--- Activity ---
Go to the line containing "Calculated properties" in the listing below and retype it and every later line exactly, down to the last.

--- Input data ---
Crystal	Space group	System	Theory	Remark	Result	measured
HfPt₂Sn	Fm3̄m, No. 225	-	PBEsol	-	ΔE_f -0.77 eV atom⁻¹	-
CaCd₂As₂	P3̄m1, No. 164	-	PBEsol	-	bulk modulus K 56 GPa	-
K4ZnAs2	R-3m	+2% biaxial strain in the (0001) plane	HSE06@PBE	-	theoretical energy gap 1.31 eV	-
cubic ZnSe	-	-	PET-OMat-S (machine-learned potential)	-	volume 23.6 Å³/atom	volume 22.76 Å³/atom (diffraction)
HfS2	P21/c	-	PBEsol	-	theoretical min. direct gap 1.112 eV	-
ordered Ta₀.₅Nb₀.₅C	P4/mmm, No. 123	1 + 1 superlattice	PBEsol	-	bulk modulus K 333 GPa	-
NbWMo	I4mm, No. 107	-	PBEsol	-	phonon-limited in-plane resistivity ρ_ab at 300 K 3.558 μΩ cm; 300 K lattice-scattering resistivity along c 4.446 μΩ cm; EPC constant λ 0.193; electronic mean free path at T = 300 K 24.28 nm	-
HgZn₂S₃	P3m1, No. 156	-	WC	-	theoretical energy gap 0.62 eV	-
MgIn₂GeN₄	I4̄, No. 82	-	PBEsol	doubtful	static dielectric constant 11.7	-
moncheite (PtTe₂)	-	-	PBE	-	DOS near E_F (about ±0.2 eV) 0.415 states/eV per atom; Fermi-surface average of v_F 5.350 10⁵ m/s	-
K₂PdBr₄	P4/mmm, No. 123	+1% uniaxial strain along [001]	WC	doubtful	reciprocal of the direction-averaged inverse hole effective mass 3.503 m0	-
TaWC	P3m1	-	PBEsol	-	C13 194.8 GPa; C33 550.3 GPa; C44 163.4 GPa; orientationally averaged unscreened plasma frequency 5.751 eV; ħω_p,ab 5.534 eV; Drude plasma energy ħω_p along the c axis 6.162 eV	-
BN	F-43m	+2.4% uniaxial strain along [110], other dimensions held	PBEsol	-	effective mass of electrons 0.38 m0	-
ordered Cd₀.₅Zn₀.₅S₀.₅Se₀.₅	P3m1, No. 156	-	PBEsol	-	bulk modulus K 63 GPa	-
TiW₂	I4/mmm, No. 139	-	PBEsol	-	a 3.140 angstrom; unit cell dimension c 9.490 angstrom; theoretical density 14.75 g/cm^3; nearest-neighbor distance averaged over all atoms 2.699 angstrom	-
AlBP₂	R3m, No. 160	-	PBEsol	-	a 3.507 angstrom; unit cell dimension c 17.87 angstrom; theoretical density 2.610 g/cm^3; nearest-neighbor distance averaged over all atoms 2.078 angstrom; minimum distance from B to its nearest neighbors 1.966 angstrom; maximum distance from B to its first-shell neighbors 2.113 angstrom	-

First-principles data

According to PBEsol ΔSCF on r2SCAN geometries, a nearest-neighbor N_i–B_Ga pair in wurtzite GaN [P63mc] (charge -1, atom: Ga with 5 N at 1.99 to 2.20 Å, 2.0 Å from the defect) (remark: such values missed their lab check, which had only other elements) has a Ga 2p BE shift vs. pristine crystal of -0.78 eV.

First-principles data

In6AlP3Sb4 [Cm], Si-on-In substitution (SiIn) (site 4 of 6), 1 out of 18 by DFT-PBEsol → calculated ε(lowest unoccupied) − ε(highest occupied) 0.000 eV
IrCoCu2Al4 [P4mm], Ge-on-Al substitution (GeAl) (next to 4 Cu and 4 Ir), doped with 6.25% germanium by DFT-PBEsol → density of electronic states g(E) within roughly 0.4 eV on either side of the Fermi level 0.345 states/eV per atom, DOS spin polarization near E_F 0.12 %, cell spin magnetic moment 1.702 μB, largest on-site spin moment 0.460 μB
RuIr5 [C2/m], (100) slab, film thickness 8.8 Å by DFT (r2SCAN) → calculated energy gap 0.00 eV
CuAl2-type Ta2Ni [I4/mcm], (101) slab, film thickness 3.8 Å by DFT (r2SCAN) (remark: doubtful: it includes the strain energy of another functional's geometry) → E_surf 2.86 J m-2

Simulation summary

BiAlO3 (R3m), +0.5% biaxial strain parallel to (0001) / revPBE / directional harmonic mean hole mass ⟨1/mh*⟩⁻¹ 1.409 m_0
Ge3Br2I4 (P-3m1) / rSCAN / directional harmonic mean hole mass ⟨1/mh*⟩⁻¹ 1.375 m_0
HfGe3O8 (C2/m) / optB86b-vdW+U / directional harmonic mean hole mass ⟨1/mh*⟩⁻¹ 1.577 m_0
Ge2PBr, isolated sheet, biaxial strain ε∥ = -2% / DFT-PBEsol / directional harmonic mean hole mass ⟨1/mh*⟩⁻¹ 0.257 m_0 / E_strained − E_unstrained 5.090 meV atom⁻¹ / mean in-plane 2D stress (positive = tensile) -2.029 N/m
CdSnO2 (P4/nmm), under 2 GPa / rVV10 / directional harmonic mean hole mass ⟨1/mh*⟩⁻¹ 0.840 m_0
Al3PAs2 (Imm2) / TPSS / directional harmonic mean hole mass ⟨1/mh*⟩⁻¹ 0.330 m_0
Sr2ZrTiO6 (I4/m), -1.5% biaxial strain parallel to (110) / DFT-PBE (remark: doubtful) / directional harmonic mean hole mass ⟨1/mh*⟩⁻¹ 2.215 m_0
Cd3MgSe3Te (P3m1), [11-20] axis strained uniaxially by +1% / DFT-PBEsol / directional harmonic mean hole mass ⟨1/mh*⟩⁻¹ 0.309 m_0 / E_strained − E_unstrained 0.322 meV atom⁻¹ / applied uniaxial stress (σ > 0 for tension) 0.390 GPa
Calculations on C6H13ClN2 in Cmc21 with rVV10 yield a calculated minimum vertical band gap of 4.558 eV. With LDA, we obtain for ordered In0.5Al0.5Te in Cm, monoclinic (uniaxial [100] strain of -1.5%) a calculated minimum vertical band gap of 0.531 eV. Calculations on SiZr3O8 in P-4m2 with PBEsol yield a calculated minimum vertical band gap of 1.731 eV. With r²SCAN, we obtain for Al4ZrHfO10 in Amm2 a calculated minimum vertical band gap of 5.581 eV. Calculations on Ba6MoWO12 in R-3 (+1% biaxial strain in the (10-10) plane) with HSE06 yield a calculated minimum vertical band gap of 4.010 eV, a strain energy per atom of 1.252 meV/atom and a ⟨σ_∥⟩ (tension positive) of 1.244 GPa. Calculations on Al7As3Sb4 in R3 with HSEsol yield a calculated minimum vertical band gap of 2.226 eV. Experimentally, GaLiO2 (Pna21) has a band gap of 5.2 eV. Calculations on GaLiO2 in P63/mmc, hexagonal with PBEsol yield a calculated minimum vertical band gap of 2.883 eV. Experimentally, O2Si (P42/mnm) has an optical gap of 8.75 eV (single crystal, 290 K, optical absorption threshold). Calculations on low quartz (O2Si) with PBEsol yield a calculated minimum vertical band gap of 5.991 eV. Calculations on SnGe4S3Te2 in R3m (+2.4% biaxial strain in the (0001) plane) with r²SCAN yield a calculated minimum vertical band gap of 0.686 eV. Calculations on ordered Mg0.125Cd0.5Zn0.375Te in P3m1, trigonal with CAM-B3LYP yield a calculated minimum vertical band gap of 4.093 eV. With GW (G₀W₀@r²SCAN), we obtain for Na4HF3 in Pm-3m a calculated minimum vertical band gap of 9.380 eV. Calculations on Al2B3In3P8 in P222, orthorhombic with HSE06 yield a calculated minimum vertical band gap of 1.250 eV. With GW (G₀W₀@r²SCAN), we obtain for Ag3F3O3Te in R3, rhombohedral a calculated minimum vertical band gap of 1.786 eV. Calculations on O7SrTi3 in P21/m, monoclinic (uniaxial [100] strain of +2%) with HSE06 yield a calculated minimum vertical band gap of 4.365 eV. Calculations on reidite (O4SiZr) with r²SCAN0 yield a calculated minimum vertical band gap of 7.303 eV. Calculations on CdCu2GeSe2Te2 in Fmm2, orthorhombic with LAK yield a calculated minimum vertical band gap of 0.223 eV.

Simulation summary

AMSET (r2SCAN's bands fitted to HSE06's, with spin-orbit coupling) run on wurtzite-stannite Cu2MgSnS4, temperature: 300, bands: hse06, carriers: holes, doping: 19 finished: Seebeck coefficient calculated with AMSET at 300 K and a hole concentration of 10¹⁹ cm⁻³ = 373 μV/K, AMSET-calculated p-type power factor maximized over carrier concentration at 300 K = 28.1 μW/(cm K²), peak p-type ZT at 300 K with an assumed lattice thermal conductivity = 0.43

Calculated properties

Crystal & Symmetry & Functional & V/N [Å³/atom] & lab value \\
\hline
NiSi (nickel monosilicide) & C2/m, no. 12 & GGA-PBEsol & 12.4 & NiSi (Pnma): volume 12.09 Å³/atom (diffraction) \\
| formula | case | method | remark | average reaction energy from zero to this coverage [eV] | coverage-averaged reaction energy, 6.1 nm⁻² → this coverage [eV] |
|---|---|---|---|---|---|
| 4H-SiC(0001), with one H on each top Si atom, after replacing 9.2 H per nm² by F | reaction H(surface) + HF(g) → F(surface) + H2(g), 0.98 nm² cell | RPBE//r²SCAN+rVV10 | r2SCAN+rVV10 missed its lab check on metals; a rebuilt layer, which a real surface needn't reach; on the hexagonally stacked one of this polytype's two terraces | -1.08 | -1.07 |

--- Reply ---
Calculated properties

Crystal & Symmetry & Functional & V/N [Å³/atom] & lab value \\
\hline
NiSi (nickel monosilicide) & C2/m, no. 12 & GGA-PBEsol & 12.4 & NiSi (Pnma): volume 12.09 Å³/atom (diffraction) \\
| formula | case | method | remark | average reaction energy from zero to this coverage [eV] | coverage-averaged reaction energy, 6.1 nm⁻² → this coverage [eV] |
|---|---|---|---|---|---|
| 4H-SiC(0001), with one H on each top Si atom, after replacing 9.2 H per nm² by F | reaction H(surface) + HF(g) → F(surface) + H2(g), 0.98 nm² cell | RPBE//r²SCAN+rVV10 | r2SCAN+rVV10 missed its lab check on metals; a rebuilt layer, which a real surface needn't reach; on the hexagonally stacked one of this polytype's two terraces | -1.08 | -1.07 |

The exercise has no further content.